*ACTIVITIES*
1) Decide whether each of these statements agrees with the text on mileage rates in Europe, answering yes or no and quoting the deciding words exactly: (a) Europe has one standard for mileage reimbursement. (b) Some countries use tiered brackets that change at a distance threshold. (c) The table lists all countries in order of their rates.
2) Answer these questions from the text on mileage rates in Europe, marking the answers in the same way.
(a) At what rate per kilometer does Finland reimburse employees?
(b) For how many European countries does the guide collect official 2026 mileage rates?
(c) Which month's approximate exchange rates does the "EUR Equivalent" column use?

MileTrack Blog
Mileage Rates in Europe 2026: Complete Guide for Business Travelers
Side-by-side comparison of 2026 mileage rates in 23 European countries — from Norway's NOK 3.50/km to Cyprus's €0.25/km — plus compliance rules for cross-border business travel.
Europe has no single mileage reimbursement standard. Each country sets its own rules — some publish a clean per-kilometre figure, others use tiered brackets that change at a distance threshold, and a few base the amount on your engine size or fiscal horsepower. The result is a patchwork: Finland reimburses employees at €0.55/km while Cyprus caps it at €0.25/km. A business traveller driving the same route through three countries may technically fall under three different rate regimes.
This guide collects the official 2026 mileage rates for 23 European countries, explains how each rate model works, highlights the biggest compliance traps around commuting, and compares the European landscape to the IRS Mileage Rate 2026 for US-based readers.
Full comparison: 2026 mileage rates across Europe
The table below lists every country alphabetically within each rate-model group. Where a country uses a tiered or formula-based system, the “Rate” column shows the primary tier or the most common bracket. The “EUR Equivalent” column converts non-euro rates at approximate March 2026 exchange rates.

*MATERIAL PROVIDED*

Q: What does DFT-LDA give for VTaSi4 in C2/m (remark: doubtful: the average over energy may be far from the value at the Fermi level itself, and can even change the other way)?
A: The density of states within about 0.2 eV of the Fermi level is 0.341 states/eV per atom.

Task: estimate the PBE+D3(BJ) result for GeSSe in P3m1 (+0.5% uniaxial strain along [1-100]).
Answer: lowest optical phonon at the zone centre (negative if imaginary) 147.5 cm⁻¹

Q: What does vdW-DF2 give for NbSeTe in P-6m2?
A: The bulk modulus is 32 GPa.

Task: estimate the WC result for a sheet of Mn4Se3Te (-0.75% uniaxial strain along a shortest lattice vector).
Answer: density of states within about 0.2 eV of the Fermi level 0.459 states/eV per atom, spin polarisation near the Fermi level 43.36 % and largest spin moment on one atom 1.527 μB

Q: What does WC give for VTaNbC₃ in P3m1 (remark: doubtful: it includes the strain energy of another functional's geometry)?
A: The formation energy is -0.57 eV per atom.

Q: What does GGA-PBEsol give for Li₂NbBiO₆ in R3 (remark: doubtful)?
A: The hole mass (harmonic mean over directions) is 2.518 m_e.

Q: What does GGA-PBE give for NbO₂Br in P4/mmm?
A: The calculated smallest direct gap is 1.477 eV.

Task: estimate the GGA-PBEsol result for cristobalite-type BAsO₄ (+0.75% biaxial strain in the (110) plane).
Answer: volume 11.7 Å³ per atom
As measured, unstrained BAsO4 (I-4) has a volume of 11.26 Å³/atom (diffraction).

Calculated properties

Pb₆Te₂SeS₃ (C2/m, No. 12) by DFT-LDA (remark: doubtful) => hole mass (harmonic mean over directions) 0.103 m_e
zinc-blende GaP (F-43m), (110) surface, 7.8 Å film by GGA-PBE => surface energy 0.73 J/m² [lab value: surface energy = 0.94 J/m² ((110) face, fracture energy, fracture experiments)]
Ge2Si (Pmn21), (100) surface, 5.9 Å film, hydrogen-capped by RPBE => electron affinity 3.04 eV
Hf₂ZrSe₃S₃, ultrathin sheet by PW91 => calculated band gap 0.88 eV
MoWS3Se (P3m1), neutral Mo vacancy (next to 6 S), 36-atom cell by vdW-DF-cx (remark: doubtful: the moment doesn't fit the electron count, so bands are partly filled on this k-mesh) => calculated gap between filled and empty levels 0.000 eV
zinc-blende BeTe, (110) surface plane, film 5.9 angstroms in thickness by HSE06@PBE => calculated smallest direct gap 2.622 eV [lab value: bulk BeTe (F-43m): smallest direct gap = 4.2 eV]
Na₃LiS₄ (P6̄m2, No. 187), (112̄0) surface plane, film 10.8 angstroms in thickness by PET-OMAD-S (machine-learned potential) => surface energy 0.37 J/m²
delafossite CuAlO₂ (R3̄m, No. 166), substitutional Zn impurity at the Cu site (Zn(Cu)), 1 out of 7 by TPSS (remark: doubtful: it includes the strain energy of another functional's geometry) => substitution energy 0.53 eV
Simulation summary

Compound & Symmetry & Case & Functional & Result \\
\hline
GeSi5C6 & P3m1 & - & PET-OMat-S (machine-learned potential) & volume 11 Å³/atom \\
NaPtO6I & P312 & - & DFT (PBEsol) & static permittivity 8 \\
zinc-blende InP & F-43m & +1.2% shear strain between [110] and [001] & DFT (PBEsol) & energy relative to the unstrained cell 0.486 meV/atom; shear stress 0.521 GPa \\
Fr3YF6 & I4/m & - & r2SCAN meta-GGA & mean electron mass 0.41 m_e \\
Calculated properties

crystal, space group, functional, atomic volume [Å3/atom]
triclinic MgGe2O5, P-1, r²SCAN, 10.1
Simulation summary

GGA-PBEsol gives a (10-10)-oriented surface of VFeSb (space group P63/mmc, hexagonal) (11.3 Å slab) (remark: doubtful) a D(E) averaged from about 0.2 eV below to about 0.2 eV above E_F of 1.122 states/eV per atom, a degree of spin polarisation around E_F of -15.87 % and a largest atomic spin magnetic moment of 2.398 μ_B. r2SCAN meta-GGA gives neutral Mo_Zr in Zr2Mo3Si4 (space group P21/c, monoclinic) (36-atom simulation cell) a mean outward NN displacement Δr around the defect of -0.067 Å and a largest displacement magnitude among host-lattice atoms of 0.130 Å. r2SCAN+SOC predicts that Sn_Hg in CdHgZnS3 (space group P21, monoclinic) (on 1 of 6 sublattice sites) (remark: doubtful: it includes the strain energy of another functional's geometry) has a substitutional energy of 0.53 eV. TPSSh gives In2AlPSb2 (space group Pm, monoclinic) a median energy of optical transitions of 4.001 eV. r2SCAN meta-GGA gives Mg4Zn2S4TeSe (space group Cm, monoclinic) a m_h* (harmonic average over directions) of 0.697 m0 and an E_mix (ref. Mg2ZnS2Se and Mg2ZnS2Te, both Cmc21) of 4.605 meV/atom. rVV10 predicts that a 2D form of 4H-silver iodide (space group P63mc, hexagonal) (4-layer slab) has a m_h* (harmonic average over directions) of 0.464 m0. optB88-vdW gives a neutral O vacancy (next to 3 Mg and 1 Sn) in Mg3ZnSn2O8 (space group Imm2) (28-atom cell, from the pure elements) (remark: doubtful: it includes the strain energy of another functional's geometry) an E_f of 5.06 eV. r2SCAN+D3(BJ) predicts that AsSeCl (space group P63mc, hexagonal) has a m_h* (harmonic average over directions) of 0.838 m0. HSE06 hybrid DFT predicts that Ga_Al (site 4 of 4) in ScHf2Al9 (space group P4/mmm, tetragonal) (on 1 of 36 sublattice sites) has a substitutional energy of -0.02 eV. MACE-MPA-0 (machine-learned potential) gives a neutral Ni vacancy (6-fold site) in ScNiAl (space group P31m) (27-atom cell, from the pure elements) an E_f of 1.41 eV. HSE06 hybrid DFT gives Mo_Pd (9-fold site) in Pd3Pb2Te2 (space group Pmmn, orthorhombic) (on 1 of 12 sublattice sites) a D(E) averaged from about 0.4 eV below to about 0.4 eV above E_F of 0.304 states/eV per atom. PET-MAD-S 1.6 (machine-learned potential) predicts that Ge_Bi in Sc4C2Bi (space group R-3m, rhombohedral) (on 1 of 4 sublattice sites) has a substitutional energy of 0.01 eV. HSE06 hybrid DFT gives a neutral O vacancy (4-fold site) in MgZn2WO6 (space group R3) (40-atom cell) a theoretical largest E_g near the Fermi energy of 2.094 eV and a theoretical HOMO-LUMO gap of 2.094 eV. rVV10 predicts that a 2D form of titanium ditelluride (space group P63mc, hexagonal) (1-layer slab) has a cleaving energy of 0.44 J m-2. GGA-PBEsol predicts that a thin film exposing the (111) face of Y6Al2C (around 11 Å in thickness, indices relative to the ordered structure's axes, outermost Al exchanged for Sn) has a workfunction of 3.53 eV. r2SCAN meta-GGA predicts that a (10-10)-oriented surface of BaCu2Al (space group R-3m, rhombohedral) (7.4 Å slab) (remark: doubtful) has a D(E) averaged from about 0.2 eV below to about 0.2 eV above E_F of 0.526 states/eV per atom.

DFT results

Ag2AlFeCl6I2 in P1, triclinic (spin-restricted) was studied in r²SCAN, where its V/N equals 30.4 Å3/atom.

K2CdSiSe4 in I-42m, tetragonal was studied in r²SCAN, where its V/N equals 32.2 Å3/atom.

Within rVV10, C10H12P2 in P-1, triclinic is found to have a V/N of 10.3 Å3/atom.

Within MACE-MPA-0 (machine-learned potential), Tl4RuO4 in C2/m (remark: doubtful: it relaxed to a cell whose proportions differ from the given one's by over 8%) is found to have a V/N of 23.0 Å3/atom.

As measured, CaCrF5 (C2/c) has a volume of 14.11 Å³/atom (diffraction). Within r²SCAN, CaCrF5 in Immm, orthorhombic is found to have a V/N of 14.5 Å3/atom.

As measured, unstrained V (Im-3m) has a volume of 13.82 Å³/atom (diffraction). Within HISS, bcc vanadium (uniaxial strain ε = +0.75% along [111]) is found to have a V/N of 12.9 Å3/atom.

ZrIrNiSn in R3m (-2.4% uniaxial strain along [11-20]) was studied in PET-MAD-S 1.6 (machine-learned potential), where its V/N equals 16.8 Å3/atom.

Experiment gives MoSi2 (I4/mmm) a volume of 13.42 Å³/atom (diffraction). Within r²SCAN, C40 molybdenum disilicide is found to have a V/N of 13.3 Å3/atom.

Experiment gives FeGa2S4 (P-3m1) a volume of 19.91 Å³/atom (diffraction). trigonal iron thiogallate (in the ferromagnetic phase) was studied in rev-vdW-DF2, where its V/N equals 19.9 Å3/atom.

Within r²SCAN, Y2O2Te in I4/mmm (-1% biaxial strain in the (110) plane) is found to have a V/N of 18.9 Å3/atom.

Within rev-vdW-DF2, ZrTaSn2S8 in P2/m, monoclinic is found to have a V/N of 22.5 Å3/atom.

Within LDA+U, Ti4GaC2O in P-6m2, hexagonal is found to have a V/N of 11.6 Å3/atom.

Sc4Zr2Al2SiC in I4/mmm was studied in PBEsol, where its V/N equals 20.5 Å3/atom.

Ti2TaGe3 in Cmmm, orthorhombic was studied in PBEsol, where its V/N equals 15.8 Å3/atom.

Within PBEsol, ordered Zn0.375Cd0.625Se0.5Te0.5 in Cm, monoclinic is found to have a V/N of 28.8 Å3/atom.

Sn2Te3 in P1, triclinic ((001) in-plane biaxial strain of +0.5%) was studied in PBEsol, where its V/N equals 31.1 Å3/atom.

Within r²SCAN, CuCPS in Cm, monoclinic is found to have a V/N of 19.3 Å3/atom.

Within r²SCAN, AuInSe2 in I-42d is found to have a V/N of 27.6 Å3/atom.

W2Fe3Si in P6_3/mmc, hexagonal (spin-parallel state) was studied in rMS-RPBEl, where its V/N equals 12.3 Å3/atom.

Within PET-OMat-S (machine-learned potential), IGZO in R3m, rhombohedral ((11-20) in-plane biaxial strain of -3%) is found to have a V/N of 11.8 Å3/atom.

InGa2 in I4/mmm (+3% biaxial strain in the (001) plane) was studied in HSE06 (remark: doubtful: the k-mesh, or the interpolation on it, may be too coarse), where its V/N equals 22.1 Å3/atom.

Within HSE12s, Zr2CoNiSi2 in C2/m, monoclinic (uniaxial strain ε = +1.5% along [100]) is found to have a V/N of 14.7 Å3/atom.

Within MACE-MPA-0 (machine-learned potential), LaSc3As4Te4 in Pm, monoclinic is found to have a V/N of 24.4 Å3/atom.

Within rev-vdW-DF2, MgAl2SnO6 in P-3m1 (at 6 GPa) is found to have a V/N of 10.6 Å3/atom.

*YOUR WRITTEN ANSWERS*
1)
(a) No: "Europe has no single mileage reimbursement standard."
(b) Yes: "others use tiered brackets that change at a distance threshold"
(c) No: "lists every country alphabetically within each rate-model group"

2)
(a) €0.55/km
(b) 23
(c) March 2026